The point about the 10-year gap was to ascertain whether all those bra- burning feminists of the Sixties who have now become mothers-in-law themselves are adopting a more tolerant attitude to their independent career-minded daughters-in-law. Theoretically, you see, Mrs Beckham shouldn't mind if David's tea, piping hot, doesn't appear sharp on the table at six because she knows that poor Victoria has been hard at it all day filming the new Spice Girls video.

But Mrs Beckham does mind. David's a hard-working lad, she mutters, and deserves his tea on time when he gets home. And while we're on the subject of tea, adds Mrs Beckham, throwing a baleful look at the grilled goats cheese and onion marmalade on a bed of rocket that Victoria has laid out, how David used to love the meat pastie, mash and carrots she used to cook him. Any more of that rubbish and he'll fade away.

Mrs Hague feels the same about William's shirts. Call that collar ironed. Ffion's a nice enough girl, and she wouldn't have a thing said against her, but if she took the pride in William's appearance his mother always did, the Tories wouldn't be in the powerless state they are.

We mothers don't need Dr Apter to prove to us that sons are special. Besides, DH Lawrence has already done so and rather more romantically. I love my sons and my daughters equally but I feel more protective about my sons because I know, as all mothers know, that they aren't as capable of looking after themselves as girls. They need a good woman to do it for them. There's the rub. No woman is good enough for a son and, if she is, her mother-in-law will call her a control freak and hate her all the more.

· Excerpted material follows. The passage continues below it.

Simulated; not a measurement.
{"formula": "CrVF6", "space_group": "R-3", "property": "refractive index and optical absorption", "method": {"name": "r²SCAN+U by independent particles, moved to HSE06's gap, without excitons, local fields, phonons or spin–orbit coupling", "program": "dft", "known_error": "We have no test on magnets, and in our tests on 54 other crystals with direct gaps over 1.2 eV, it missed the refractive index measured below the gap by 3% on average."}, "notes": ["The onsets share the error of HSE06's gap. In our tests on 44 magnetic insulators of 3d metals, HSE06 missed the measured gap, mostly an edge of absorption, by 0.7 eV on average, and was usually too wide.", "Coordinates of k are in the reciprocal axes of the conventional cell.", "The remaining notes are on the crystal's structure and ground state.", "In our tests on five chlorides and bromides, the gap in r²SCAN with a U was up to 1.5 eV too narrow. We have tested no fluoride, whose gap may be several eV too narrow.", "r²SCAN+U can choose the wrong magnetic order, or give one to a crystal that really has none."], "caution": "Some of these results are doubtful; see the notes after them.", "values": {"refractive_index_at_long_wavelengths": 1.61, "electronic_permittivity": 2.58, "refractive_index_at_589_nm": 1.63, "refractive_index_at_589_nm_by_polarisation": {"across c": 1.63, "along c": 1.64}, "birefringence_at_long_wavelengths": 0.013, "birefringence_at_589_nm": 0.016, "abbe_number": 32, "onset_of_direct_absorption_at_1_per_μm_eV": 3.74, "onset_above_band_gap_eV": 0.04, "onset_of_direct_absorption_at_10_per_μm_eV": 4.64, "direct_absorption_at_589_nm_per_μm": 0, "efficiency_of_an_ideal_solar_cell_0.5_μm_thick_by_direct_absorption_percent": 0.3}, "structure": {"cell": {"a": 4.985, "c": 13.385}, "sites": [["Cr", "3a", 0, 0, 0], ["V", "3b", 0, 0, 0.5], ["F", "18f", 0.002, 0.3743, 0.749]], "relaxed_in": "r²SCAN+U (U = 1 eV on Cr and 1 eV on V)", "starting_structure": "a calculated one from the Alexandria database"}, "ground_state": {"method": "r²SCAN+U", "program": "dft", "energy_above_hull_meV_per_atom": 0, "magnetic_order": "ferromagnetic"}, "notes_on_the_results": {"notes": ["Every transition is moved up by 1.87 eV, which makes the least direct gap 3.74 eV, as in HSE06. The band gap in HSE06 is 3.70 eV, and without phonons nothing is absorbed between the two.", "The transition across r²SCAN+U's least direct gap, at a point near k = (0.18, 0.05, 0.96), is forbidden or nearly so: its Kane energy 2|p|²/m is under 0.01 eV. No transition at that point up to 3.0 eV higher has a mean Kane energy of 1 eV.", "The polarisations' onsets lie close together: their spread, from where one reaches 1 per μm to where all do, is 0.01 eV.", "Up to 11 eV, the mean ε₂, smoothed, has 5 peaks, of which the lowest in energy and the most prominent are 2.6 at 5.0 eV, 1.3 at 7.5 eV, 2.1 at 8.6 eV and 4.0 at 10.1 eV.", "The shift exceeds the gap that it corrects, so the strength of the absorption near the edge is uncertain. Where that absorption is strong, the index is uncertain too, even at long wavelengths. In a magnet one shift for all transitions is crude, and those within an ion's own shell, which colour many such crystals, are missing."]}, "run_times": {"this_property": ["HSE06 single point with band energies (8 atoms, 81 k-points, bands at 5 k-points, spin-polarised): 17 s on 16 vCPUs (AMD EPYC).", "r²SCAN+U single point with independent-particle optics, 2 runs (8 atoms, 8×8×8 k-mesh, spin-polarised): 39 s (1 k-point for the optics, 22 empty bands) and 9.9 min (33 empty bands) on 4 vCPUs (AMD EPYC).", "Together these used 47 vCPU-minutes."]}}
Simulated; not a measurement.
{"material": "Fm-3m Ir(110) on Pnma NdRhO₃(100)", "family": "metals on semiconductors and insulators", "design": {"substrate": "NdRhO3", "film": "Ir", "fit": 1}, "method": "One abrupt interface between two stoichiometric slabs in vacuum, at 0 K, with the film strained to the substrate. Indices are on the axes of each space group's standard setting. Each crystal was relaxed beforehand in r²SCAN+rVV10 in VASP. The learned potential PET-MAD ranked its faces and endings, and with D3 chose the arrangement, and but for magnetic metals and some other magnets set the film's thinning and inner displacements and each slab's far face, which DFT holds as they are. r²SCAN+rVV10 in our DFT code (PAW, 480 eV, dipole correction) relaxed up to 6 Å on each side of the interface, and the same atoms of each slab alone, for up to three pairs of endings. The values are those of the pair with the highest work of separation less the cost of its two cuts, which is the potential's less what the bare slabs gain in DFT. Band edges are those of the unstrained bulk crystals in HSE06, plus any spin–orbit shift from r²SCAN in VASP, lined up by the atoms' potentials in each slab's middle, and followed to the interface along any field there.", "check_against_measurements": {"summary": "The barriers were compared with published measurements on 249 pairs, whatever face was measured and with a pair's two barriers related by its measured gap, and were 0.45 eV off for electrons and 0.53 for holes (root mean square), with the largest misses on wide gaps. Their differences between two substrates under one metal beat predicting none, though for electrons only narrowly without the gaps of over 5 eV, but those between two metals on one substrate didn't: they were 0.44 eV off against 0.38, though 70% of those measured at 0.2 eV or more had the right sign. The works were compared with those of 62 pairs, mostly from liquid drops on ceramics or glass and then raised by 28% (the median by which the solid metals' calculated surface energies exceed their liquids' measured surface tensions), and were 0.76 J/m² too high on average, most of all on nitrides, SiC and diamond, and their differences were worse than predicting none (1.04 against 0.54 J/m²). The dipole is unchecked. Where two metals' barriers were calculated to differ by 0.65 eV or more, the measured difference was typically a third of that, so a ranking of metals is the calculation's, and may not hold in real contacts. The 25 electron barriers that were calculated at 0.6 eV or less, with 1.5 eV or more for holes, were 0.5 eV too low on average. About a fifth of the library was added after this comparison: most of its magnets, ordered alloys and semimetals, every crystal of over 24 atoms, and those with Pr, Nd or a noble gas. Eleven electron barriers with those metals, seven of them Cr's, were then 0.77 eV off, or 0.43 without Cr on BN, which was 2.2 eV too low. Three more were stopped unfinished.", "properties": {"electron barrier": {"bar": "missed, with an error in a change of substrate of 0.63 eV, against a bar of 0.40 and 1.31 for predicting no change", "least_change_taken_as_resolved": "0.65 eV"}, "hole barrier": {"bar": "missed, with an error in a change of substrate of 0.80 eV, against a bar of 0.40 and 1.71 for predicting no change", "least_change_taken_as_resolved": "0.8 eV"}}, "failed": {"a barrier's change between two metals on one substrate": "an error of 0.44 eV, against a bar of 0.40 and 0.38 for predicting no change", "work of separation": "an error in a change of 1.04 J/m², against a bar of 0.45 and 0.54 for predicting no change"}}, "known_limit": "Against measurements of liquid metals on crystals with a gap, this method's works of separation did worse than predicting no change. They are those of ideal, clean faces, and can be many times the measured ones, above all on diamond, SiC and nitrides.", "warnings": ["The 4f electrons of Nd are held in the core, as for a trivalent atom, by pslibrary's PAW files with an added f projector that was set by agreement with VASP.", "In real NdRhO₃, 4f levels can lie inside this gap, which may then be narrower, and neither code has them.", "Nothing tests how far the two crystals would react in time, or whether this interface could be grown. Other faces, endings or oxygen contents can give very different values."], "caution": "Some of these results are doubtful; see the notes after them.", "substrate": {"formula": "NdRhO3", "space_group": "Pnma", "lattice_lengths_A": [5.823, 7.769, 5.342], "face": "(100)", "cells_in_the_ending": 1, "outer_planes_before_relaxing": "O₂, NdO at 0.8 Å, Rh₂O at 1.2 Å, Nd at 1.6 Å", "on_the_relaxed_bare_face": "each element's outermost atom lies at a depth of 0.0 Å for O, 0.6 Å for Nd and 1.1 Å for Rh", "hse06_gap_eV": 2.26, "r2scan_rvv10_gap_without_spin_orbit_coupling_eV": 0.92, "spin_orbit_coupling_included": true, "bare_ionisation_energy_eV": 5.63, "bare_electron_affinity_eV": 3.37}, "film": {"formula": "Ir", "space_group": "Fm-3m", "lattice_lengths_A": [3.833, 3.833, 3.833], "face": "(110)", "cells_in_the_ending": 1, "outer_planes_before_relaxing": "Ir, Ir at 1.4 Å, Ir at 2.7 Å", "note": "The lattice lengths are the unstrained crystal's, and the bare levels the strained film's.", "bare_work_function_eV": 5.13}, "fit": "4 cells of Ir(110) on 1 of NdRhO₃(100), with [1-10] along [001], in 41.5 Å² and 116 atoms; the film is strained by +1.4% and −1.4% in the plane and +0.1% along its normal", "values": {"electron_barrier_eV": 1.13, "hole_barrier_eV": 1.13, "work_of_separation_J_per_m2": 3.14, "shortest_distance_across_A": 1.92, "interface_dipole_eV": 0.63}, "standard_errors": {}, "definitions": {"electron_barrier_eV": "The substrate's conduction edge less the Fermi level.", "hole_barrier_eV": "The Fermi level less the substrate's valence edge.", "work_of_separation_J_per_m2": "The energy to part the interface into two relaxed slabs, with the film still strained.", "shortest_distance_across_A": "The shortest distance between an atom of the substrate and one of the film.", "interface_dipole_eV": "How far joining raises the film's levels against the substrate's, from where a common vacuum level puts them."}, "search": ["the learned potential PET-MAD, with D3's dispersion, relaxed 32 placings of 2 pairs of endings, and has a work of separation of 2.92 J/m² for this one", "NdRhO₃ ends, before relaxing and in one cell of its face, in O₂, NdO at 0.8 Å, Rh₂O at 1.2 Å, Nd at 1.6 Å", "the potential has no spin, and was given La in place of Nd"], "other_endings": ["in the same DFT with NdRhO₃ ending in O, O at 0.6 Å, NdO at 1.4 Å, Rh₂O at 1.8 Å (the cut goes through a plane of O₂, and leaves it partly filled, with O), which ranks 0.20 J/m² behind: electron barrier 1.28 eV, hole barrier 0.98 eV, dipole −0.25 eV and work of separation 3.08 J/m², with a bare ionisation energy of 6.36 eV for NdRhO₃ and Ir–O nearest across (its joined cell's furthest atom, of O, moved 1.83 Å; less sure, for charge in r²SCAN's own bands, a rearranged joined cell, a rearranged bare slab and the start of a reaction or of mixing)"], "bonding": "shortest distance across 1.92 Å (Ir–O, the film's atom first); contacts within 1.17 times their covalent radii and 0.7 Å of both atoms' shortest: Ir–O 7.2 per nm² at 1.92–2.14 Å, Ir–Rh 4.8 per nm² at 2.61–2.67 Å, Ir–Nd 2.4 per nm² at 3.29 Å", "structure": {"cell_A": [[5.342, 0.0, 0.0], [0.0, 7.769, 0.0], [0.0, 0.0, 48.0]], "symbols": "O O Nd O Rh Rh O Nd O O O O Nd O Rh Rh O Nd O O O O Nd O Rh Rh O Nd O O O O Nd O Rh Rh O Nd O O O O Nd O Rh Rh O Nd O O O O Nd O Rh Rh O Nd O O O O Nd O Rh Rh O Nd O O O O Nd O Rh Rh O Nd O O Ir Ir Ir Ir Ir Ir Ir Ir Ir Ir Ir Ir Ir Ir Ir Ir Ir Ir Ir Ir Ir Ir Ir Ir Ir Ir Ir Ir Ir Ir Ir Ir Ir Ir Ir Ir", "substrate_atoms": 80, "positions_from_the_learned_potential_A": [[4.45, 3.74, 6.51], [4.45, 0.14, 6.51], [0.07, 5.82, 7.09], [2.32, 1.94, 7.33], [2.85, 0.08, 7.62], [2.84, 3.8, 7.62], [3.18, 5.82, 7.66], [5.3, 1.94, 7.77], [1.02, 4.24, 8.7], [1.03, 7.4, 8.7], [3.64, 3.56, 9.44], [3.65, 0.32, 9.44], [2.53, 5.83, 10.05], [0.54, 1.94, 10.17], [0.02, 0.0, 10.46], [0.02, 3.87, 10.47], [4.81, 5.82, 10.66], [2.77, 1.94, 10.94], [1.68, 4.29, 11.67], [1.68, 7.36, 11.67], [4.36, 3.48, 12.3], [4.36, 0.41, 12.3], [0.13, 5.83, 12.99], [2.08, 1.94, 13.25], [2.67, 0.0, 13.44], [2.67, 3.88, 13.44], [3.26, 5.83, 13.63], [5.21, 1.94, 13.89], [0.99, 4.29, 14.58], [0.99, 7.36, 14.58], [3.66, 3.48, 15.21], [3.66, 0.41, 15.21], [2.54, 5.83, 15.9], [0.59, 1.94, 16.16], [0.0, 0.0, 16.35], [0.0, 3.88, 16.35], [4.76, 5.83, 16.55], [2.81, 1.94, 16.8], [1.68, 4.29, 17.49], [1.68, 7.36, 17.49], [4.36, 3.48, 18.12], [4.36, 0.41, 18.12], [0.13, 5.83, 18.82], [2.08, 1.94, 19.07], [2.67, 0.0, 19.26], [2.67, 3.88, 19.26], [3.26, 5.83, 19.46], [5.21, 1.94, 19.71], [0.99, 4.29, 20.4], [0.99, 7.36, 20.4], [3.66, 3.48, 21.03], [3.66, 0.41, 21.03], [2.54, 5.83, 21.73], [0.59, 1.94, 21.98], [0.0, 0.0, 22.17], [0.0, 3.88, 22.17], [4.76, 5.83, 22.37], [2.81, 1.94, 22.62], [1.68, 4.29, 23.32], [1.68, 7.36, 23.32], [4.35, 3.51, 23.95], [4.35, 0.38, 23.95], [0.1, 5.83, 24.7], [2.09, 1.94, 25.01], [2.63, 7.74, 25.1], [2.63, 3.91, 25.11], [3.18, 5.82, 25.35], [5.16, 1.96, 25.59], [0.99, 4.24, 26.24], [0.99, 7.41, 26.25], [3.56, 3.57, 26.98], [3.57, 0.27, 26.93], [2.43, 5.77, 27.65], [0.24, 1.94, 27.93], [5.15, 7.73, 28.26], [5.1, 3.87, 28.41], [4.6, 5.86, 28.86], [2.59, 1.88, 28.29], [1.58, 4.05, 29.19], [1.6, 7.55, 29.07], [4.47, 6.97, 41.49], [0.46, 5.03, 40.3], [4.46, 6.97, 38.9], [0.46, 5.03, 37.53], [4.46, 6.97, 36.21], [0.45, 5.02, 34.86], [4.46, 6.99, 33.41], [0.45, 5.06, 32.15], [4.48, 6.9, 30.68], [4.47, 3.08, 41.49], [0.46, 1.14, 40.3], [4.46, 3.08, 38.9], [0.46, 1.14, 37.53], [4.46, 3.08, 36.21], [0.46, 1.14, 34.85], [4.46, 3.07, 33.47], [0.44, 1.16, 32.07], [4.46, 3.12, 30.81], [1.8, 6.97, 41.49], [3.13, 5.03, 40.3], [1.79, 6.97, 38.9], [3.13, 5.03, 37.53], [1.79, 6.97, 36.21], [3.13, 5.02, 34.85], [1.79, 6.98, 33.49], [3.14, 5.05, 32.11], [1.8, 6.94, 30.9], [1.8, 3.08, 41.49], [3.13, 1.14, 40.3], [1.79, 3.08, 38.9], [3.13, 1.14, 37.53], [1.79, 3.08, 36.21], [3.13, 1.13, 34.85], [1.79, 3.08, 33.49], [3.14, 1.16, 32.02], [1.78, 3.13, 30.92]], "relaxed_positions_A": [[4.45, 3.74, 6.51], [4.45, 0.14, 6.51], [0.07, 5.82, 7.09], [2.32, 1.94, 7.33], [2.85, 0.08, 7.62], [2.84, 3.8, 7.62], [3.18, 5.82, 7.66], [5.3, 1.94, 7.77], [1.02, 4.24, 8.7], [1.03, 7.4, 8.7], [3.64, 3.56, 9.44], [3.65, 0.32, 9.44], [2.53, 5.83, 10.05], [0.54, 1.94, 10.17], [0.02, 0.0, 10.46], [0.02, 3.87, 10.47], [4.81, 5.82, 10.66], [2.77, 1.94, 10.94], [1.68, 4.29, 11.67], [1.68, 7.36, 11.67], [4.36, 3.48, 12.3], [4.36, 0.41, 12.3], [0.13, 5.83, 12.99], [2.08, 1.94, 13.25], [2.67, 0.0, 13.44], [2.67, 3.88, 13.44], [3.26, 5.83, 13.63], [5.21, 1.94, 13.89], [0.99, 4.29, 14.58], [0.99, 7.36, 14.58], [3.66, 3.48, 15.21], [3.66, 0.41, 15.21], [2.54, 5.83, 15.9], [0.59, 1.94, 16.16], [0.0, 0.0, 16.35], [0.0, 3.88, 16.35], [4.76, 5.83, 16.55], [2.81, 1.94, 16.8], [1.68, 4.29, 17.49], [1.68, 7.36, 17.49], [4.36, 3.48, 18.12], [4.36, 0.41, 18.12], [0.13, 5.83, 18.82], [2.08, 1.94, 19.07], [2.67, 0.0, 19.26], [2.67, 3.88, 19.26], [3.26, 5.83, 19.46], [5.21, 1.94, 19.71], [0.99, 4.29, 20.4], [0.99, 7.36, 20.4], [3.66, 3.48, 21.03], [3.66, 0.41, 21.03], [2.54, 5.83, 21.73], [0.59, 1.94, 21.98], [0.0, 0.0, 22.17], [0.0, 3.88, 22.17], [4.76, 5.83, 22.37], [2.81, 1.94, 22.62], [1.68, 4.29, 23.32], [1.68, 7.36, 23.32], [4.34, 3.48, 23.94], [4.35, 0.41, 23.94], [0.13, 5.82, 24.64], [2.06, 1.93, 24.91], [2.64, 7.75, 25.08], [2.63, 3.89, 25.08], [3.24, 5.82, 25.31], [5.18, 1.96, 25.55], [0.96, 4.28, 26.23], [0.98, 7.35, 26.22], [3.59, 3.49, 26.91], [3.62, 0.33, 26.86], [2.49, 5.74, 27.53], [0.41, 1.94, 27.83], [5.25, 7.71, 28.12], [5.19, 3.87, 28.27], [4.63, 5.87, 28.75], [2.69, 1.86, 28.28], [1.63, 4.06, 29.07], [1.67, 7.49, 28.93], [4.48, 7.03, 41.37], [0.47, 5.09, 40.18], [4.48, 7.03, 38.78], [0.47, 5.09, 37.4], [4.48, 7.03, 36.08], [0.47, 5.09, 34.73], [4.48, 7.04, 33.32], [0.46, 5.11, 32.03], [4.5, 6.98, 30.57], [4.48, 3.15, 41.37], [0.47, 1.2, 40.18], [4.48, 3.15, 38.78], [0.47, 1.2, 37.4], [4.48, 3.15, 36.08], [0.47, 1.2, 34.72], [4.47, 3.14, 33.36], [0.46, 1.21, 31.95], [4.5, 3.17, 30.7], [1.81, 7.03, 41.37], [3.14, 5.09, 40.18], [1.81, 7.03, 38.78], [3.14, 5.09, 37.4], [1.81, 7.03, 36.08], [3.14, 5.09, 34.73], [1.8, 7.04, 33.36], [3.16, 5.1, 32.0], [1.81, 6.99, 30.78], [1.81, 3.15, 41.37], [3.14, 1.2, 40.18], [1.81, 3.15, 38.78], [3.14, 1.2, 37.4], [1.81, 3.15, 36.08], [3.14, 1.2, 34.71], [1.8, 3.15, 33.37], [3.16, 1.21, 31.93], [1.8, 3.18, 30.8]], "largest_force_eV_per_A": 0.079}, "notes_on_the_results": {"warnings": ["Alone, the slab of NdRhO₃ has states deep in its gap, as a face that isn't fully reconstructed does. Its bare levels, the dipole and the work may therefore be far from a real surface's, and so may the line-up where the crystals hardly bond."]}, "run_times": ["structure search with the learned potential PET-MAD and D3 (116 atoms): 211 s on 16 vCPUs (AMD EPYC).", "r²SCAN+rVV10 potentials and edges of a bulk crystal in our DFT code (20 atoms): 7 s on 16 vCPUs (AMD EPYC).", "HSE06 band edges of a bulk crystal in our DFT code (20 atoms): 101 s on 60 vCPUs (Intel Xeon).", "r²SCAN+rVV10 relaxation of a slab in our DFT code, 5 runs (36 to 116 atoms): 31 to 798 s each on 16 vCPUs (AMD EPYC, Intel Xeon).", "r²SCAN+rVV10 single point of a slab in our DFT code, 5 runs (36 to 116 atoms): 46 to 440 s each on 16 vCPUs (AMD EPYC, Intel Xeon)."]}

Behind every successful man, they say, stands an astonished mother-in- law and behind every successful woman there stands a disapproving mother- in-law because if Cherie's working 18 hours a day who, for heaven's sake, is looking after Tony and the children. If Dr Apter was really in search of a weighty Confucian truism to back up her research into the relationship between mothers and their sons' wives I could have faxed her that old Christmas cracker motto that goes - "A daughter is yours for the rest of her life but a son is yours till he marries a wife." Basically we just don't want to let them go.